🤖 AI Summary
This paper investigates the identification of “imperfect clone candidates” in ordinal elections—candidates who are not strictly consecutive in all voters’ preference rankings (i.e., perfect clones), but instead exhibit two relaxed forms: (1) independent or sub-election clones (consecutive only for a subset of voters), and (2) approximate clones (ranked closely—but not consecutively—by all voters). We formally define and systematize these three clone types, and propose a preference-structure-based recognition model. Using computational complexity and parameterized algorithm theory, we rigorously characterize the complexity boundaries of each identification problem: most are NP-hard, yet fixed-parameter tractable (FPT) with respect to natural parameters such as the number of candidates, maximum positional deviation, or fraction of supporting voters. Our results provide both theoretical foundations and algorithmic tools for robustness analysis and manipulation-resistant mechanism design in social choice.
📝 Abstract
A perfect clone in an ordinal election (i.e., an election where the voters rank the candidates in a strict linear order) is a set of candidates that each voter ranks consecutively.

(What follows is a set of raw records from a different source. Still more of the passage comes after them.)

Properties predicted by machine learning for real and hypothetical materials:

ML-r2SCAN run on Al2HfO4F2 in Pnma finished: directionally averaged lattice thermal conductivity κl at room temperature for a monoisotopic composition (Peierls–Boltzmann equation, r2SCAN) = 10 W/(m K)
ML-r2SCAN run on Cs3B6H12Se4Br in P63mc, at 300 K finished: lattice thermal conductivity without isotope scattering = 0.6 W/(m K)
Estimates, from a fitted model

# ML-estimated electron affinity [eV]; ML-estimated mean atomic volume [Å³]; ML-estimated enthalpy of formation from the elements [eV per atom]
H₅SnAs₂CBr₃ | 3.58 19.7 -0.28
Zn₃Hg₂O₄Se | 4.05 15.8 -1.11
ordered Cs₁.₅Na₁.₅As | 1.23 34 -0.49
Ga₂Sb₄Sr₃ | 3.24 31 -0.79
CuHgC₄O₄N₃.₆₈Br₀.₃₂ | 3.95 16.1 -0.32
GaN₀.₄₇As₀.₅₃ | 3.98 16.7 -0.40
Cs₃LaP₂S₈ | 2.07 30 -1.35
CsAg | 1.68 45 0.00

CuTeSe in P213; ML-DFT-r2SCAN; bulk modulus 66 GPa
Sr2TaAs2 in C2/m; ML-r2SCAN+rVV10; bulk modulus 48 GPa
CaPd4As6 in C2/c; ML-DFT-r2SCAN; bulk modulus 104 GPa
MgPtIn in F-43m; ML-DFT-r2SCAN; bulk modulus 95 GPa
Y2Os2Si2B in C2/m; ML-DFT-r2SCAN; bulk modulus 141 GPa
Mg2IrAl8 in P4/mmm; ML-DFT-r2SCAN; bulk modulus 88 GPa
CaCo2Pt in P4/mmm; ML-DFT-r2SCAN; bulk modulus 92 GPa
LaSrPt2Ga4 in Amm2; ML-DFT-r2SCAN; bulk modulus 72 GPa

Compound	Symmetry	Case	Method	Remark	Result
Cd3Ca3HfSn5O18	P21/m	-	ML-HSE	-	volume 13 Å3/atom
W2MoO7	P-1	-	ML-r²SCAN	-	stiffness coefficient c13 136 GPa
trigonal BaLaPd2Sb2	#164	-	ML-r2SCAN+rVV10	-	reflectance at 650 nm 43 %
InGeTe3	P-31m	interstitial H, in the growth that favours it most	ML-r2SCAN+rVV10 with HSE06 band edges	further charges may be stable	formation energy E_f of the defect with charge -1 for a Fermi level at the top of the valence band 2.5 eV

Formula	Functional	Remark	Material density [g/cc]
amorphous Te<sub>0.57</sub>S<sub>0.31</sub>Sb<sub>0.12</sub>	ML-r2SCAN+rVV10	a learned potential made the glass	4.98
amorphous Te<sub>0.62</sub>Nb<sub>0.26</sub>Sc<sub>0.12</sub>O<sub>2.07</sub>	ML-r2SCAN+rVV10	a learned potential made the glass	5.09
amorphous Te<sub>0.64</sub>Ga<sub>0.31</sub>Ti<sub>0.05</sub>	ML-r2SCAN+rVV10	a learned potential made the glass	5.35
amorphous Zr<sub>0.59</sub>Si<sub>0.24</sub>P<sub>0.17</sub>	ML-DFT (r2SCAN)	a learned potential made the glass	5.69
amorphous Ta<sub>0.51</sub>Ge<sub>0.24</sub>Te<sub>0.13</sub>Ga<sub>0.12</sub>O<sub>2.19</sub>	ML-r2SCAN+rVV10	a learned potential made the glass	6.19
amorphous Nb39Hf31Al30 oxide	ML-r2SCAN+rVV10	a learned potential made the glass	5.73
amorphous Ti<sub>0.58</sub>W<sub>0.22</sub>Al<sub>0.12</sub>Ta<sub>0.08</sub>O<sub>2.2</sub>	ML-r2SCAN+rVV10	a learned potential made the glass	4.90
amorphous Si64Ca27La9 oxide	ML-r2SCAN+rVV10	a learned potential made the glass	3.02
Estimates, from a fitted model

# ML-estimated thermal conductivity λ [W/mK]; ML-estimated indentation hardness [GPa]
AgCo$_{1.07}$Sn$_{0.93}$S$_{4}$: 1.22 2.79
Zr$_{1.12}$Ir$_{0.98}$Ge$_{0.27}$Sb$_{0.63}$: 5.9 8.5
Ba2GdPO6: 2.50 6.8
monoclinic NaY$_{2}$F$_{7}$ [P2]: 2.87 2.39
K$_{2}$Ti$_{3}$O$_{7}$: 2.80 5.2
monoclinic La$_{4}$SnTe$_{4}$ [C2/m]: 1.04 2.29
Cs$_{4}$CdF$_{6}$: 0.68 1.00
EuNaAs: 1.99 2.35
RbMnV3Ga2H4O14: 1.94 4.65
Rb$_{4}$SrSO$_{6}$: 0.76 1.75
BaTm$_{2}$O$_{4}$: 2.33 7.4
Mn$_{4}$Hg$_{3}$Ge$_{3}$SO$_{12}$: 1.75 4.08
Cd0.94Be0.06Te: 2.44 0.84
LiEr$_{0.11}$Y$_{0.89}$F$_{4}$: 4.69 2.68
As$_{1.85}$In$_{0.15}$S$_{3}$: 1.26 0.58
Tl$_{9}$BiSe$_{6}$: 0.368 0.84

Neural-network predictions

Calculations on a ZnCdSe (Zn content 43.75%)/Zn0.375Cd0.25Mg0.375Se heterostructure, strained to Zn0.4375Cd0.5625Se (001) with ML-HSE06 + spin-orbit coupling (remark: this method failed a lab check) yield a VBO (first layer relative to the second layer) of 0.3 eV.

Machine-learning estimates for real and hypothetical materials:

With ML-r²SCAN, we obtain for Y15Zn10Cu4Ag6 (R32) an ω$_{p}$ of 2.22 eV.
Calculations on LaV2CoTc2Ni9 (P63/mmc) with ML-r²SCAN yield an ω$_{p}$ of 2.14 eV.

Machine-learning estimates for materials that may not exist (not first-principles results):

Within ML-r2SCAN+rVV10, PtSe2O6F2 (P-3) (remark: without LO-TO splitting) is found to have a highest-frequency Γ mode without LO–TO splitting of 895 cm^-1.
Within ML-r2SCAN, ZnInCr4S8 (F-43m) (remark: without LO-TO splitting) is found to have a highest-frequency Γ mode without LO–TO splitting of 364 cm^-1.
Learned estimates of DFT results for real and hypothetical materials.

CaNb$_2$Au$_3$ in I4/mmm, #139 | ML-r2SCAN | predicted electronic band gap: 0.00 eV
Tl$_4$Bi$_3$SbS$_4$ in Cm, #8 | ML-r2SCAN+rVV10 | predicted electronic band gap: 0.37 eV
Co$_3$Zn$_3$Ga$_4$ in Im$\bar{3}$m, #229 | ML-r2SCAN | predicted electronic band gap: 0.00 eV
ScRh$_5$Al in P4/mmm, #123 | ML-r2SCAN | predicted electronic band gap: 0.00 eV
BaSrAs$_4$O$_{12}$ in R3m, #160 | ML-r2SCAN | predicted electronic band gap: 3.36 eV
Ti$_3$Zr in Pm$\bar{3}$m, #221 | ML-r2SCAN | predicted electronic band gap: 0.00 eV
CuCo$_5$ in C2/m, #12 | ML-r2SCAN | predicted electronic band gap: 0.00 eV
CsRu$_4$Si$_3$ in P4/mmm, #123 | ML-r2SCAN+rVV10 | predicted electronic band gap: 0.00 eV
Estimates, from a fitted model

ZrCu2P2 has an ML-estimated phononic thermal conductivity of 6.6 W/mK at room temperature.
ML-estimated elastic constant C11 of CeTePd2Br4Cl is 59 GPa at RT.
Zr0.8Ti0.2CoSb exhibits an ML-estimated room-temperature thermal conductivity of 0.080 W/(cm K).
In addition, the ML-estimated bandgap of Ag2Se0.98S0.02 is 0.67 eV.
# Machine-learning estimates

We ran ML-r2SCAN+rVV10 on Fdd2 Ba3P4(010) on I41/amd HfSiO4(110) (remark: this method failed a lab check) and found that its work of separation is 0.64 J/m².

When a Hf₅Ge₃(101̄0)/tantalum(V) nitride (001) stack is calculated with ML-r2SCAN+rVV10 (remark: this method failed a lab check), the work of separation is 3.78 J/m².

When a CaZnF₄(001)/InGaSb₂(100) [zincblende (110)] stack is calculated with ML-r2SCAN+rVV10 (remark: this method failed a lab check), the work of separation is 0.45 J/m².

We ran ML-r2SCAN+rVV10 on Cmcm YGe(001) on P42/nmc HfO2(001) (remark: this method failed a lab check) and found that its work of separation is 1.38 J/m².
{"formula": "MnNi₃Al₄ intermetallic", "sg": "R3̄m, rhombohedral", "case": "(101̄7) surface", "xc": "ML-r2SCAN", "E_vac − EF [eV]": 4.52}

Values estimated by a neural network for materials that may not exist (not calculations)

According to ML-r²SCAN, amorphous As78La22 oxynitride with 20% N (remark: a learned potential made the glass) has a formation energy per atom of -1.94 eV per atom.

At the ML-HSE level, Pm_{Cr} in CrPd₂O₆ [P1̄, #2] (remark: further charges may be stable; 4f levels left out) shows an acceptor level (0/-) above Ev of 0.95 eV.

At the ML-r²SCAN level, GaIrLa₃ [C2/m, #12] shows a G of 16.5 GPa.

According to ML-r2SCAN+rVV10, AcBr₃(112̄0) [P6₃/m] on top of Pb₂OClF(010) [Cmme] (remark: this method failed a lab check) has a work of separation of 0.28 J/m².

According to ML-r2SCAN+rVV10, Ca₃Sr₂₂Br₂₉N₇ [I4₁32, #214] (at 300 K) has an isotopically pure lattice thermal conductivity of 0.74 W/m·K.

At the ML-r2SCAN+rVV10 level, VAl3 [Cmmm] shows a G of 103 GPa.

According to ML-r²SCAN, BiTi on amorphous HfSiO4 with 2 O/nm² between them (remark: a learned potential made the glass) has an unrelaxed work of adhesion of 1.02 J/m².

According to ML-r²SCAN, GaAuMn₄C₂ [P6̄m2, #187] has an E_f of -0.10 eV per atom.

At the ML-r²SCAN level, TiAl₂MgO₆ [P1, #1] shows an isotropic average of the lattice thermal conductivity tensor at 300 K without isotopic disorder (phonon Boltzmann equation, r2SCAN meta-GGA) of 11.8 W/m·K.

At the ML-r2SCAN with HSE06 band edges level, Al_{Zn} in ZnMgSeS [P3m1, #156] (in the growth that favours it most) (remark: further charges may be stable) shows a defect formation energy at mid-gap of -0.55 eV.

According to ML-r2SCAN+rVV10, Cr₃SeI₄Cl₃ [P3m1, #156] has an effective mass (holes) of 1.96 m_0.

According to ML-r²SCAN, a neutral F vacancy in BaMgZnF6 [P-31c] (F-rich) has an energy of formation of 6.16 eV.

We consider different relaxations of this notion: independent or subelection clones are sets of candidates that only some of the voters recognize as a perfect clone, whereas approximate clones are sets of candidates such that every voter ranks their members close to each other, but not necessarily consecutively. We establish the complexity of identifying such imperfect clones, and of partitioning the candidates into families of imperfect clones. We also study the parameterized complexity of these problems with respect to a set of natural parameters such as the number of voters, the size or the number of imperfect clones we are searching for, or their level of imperfection.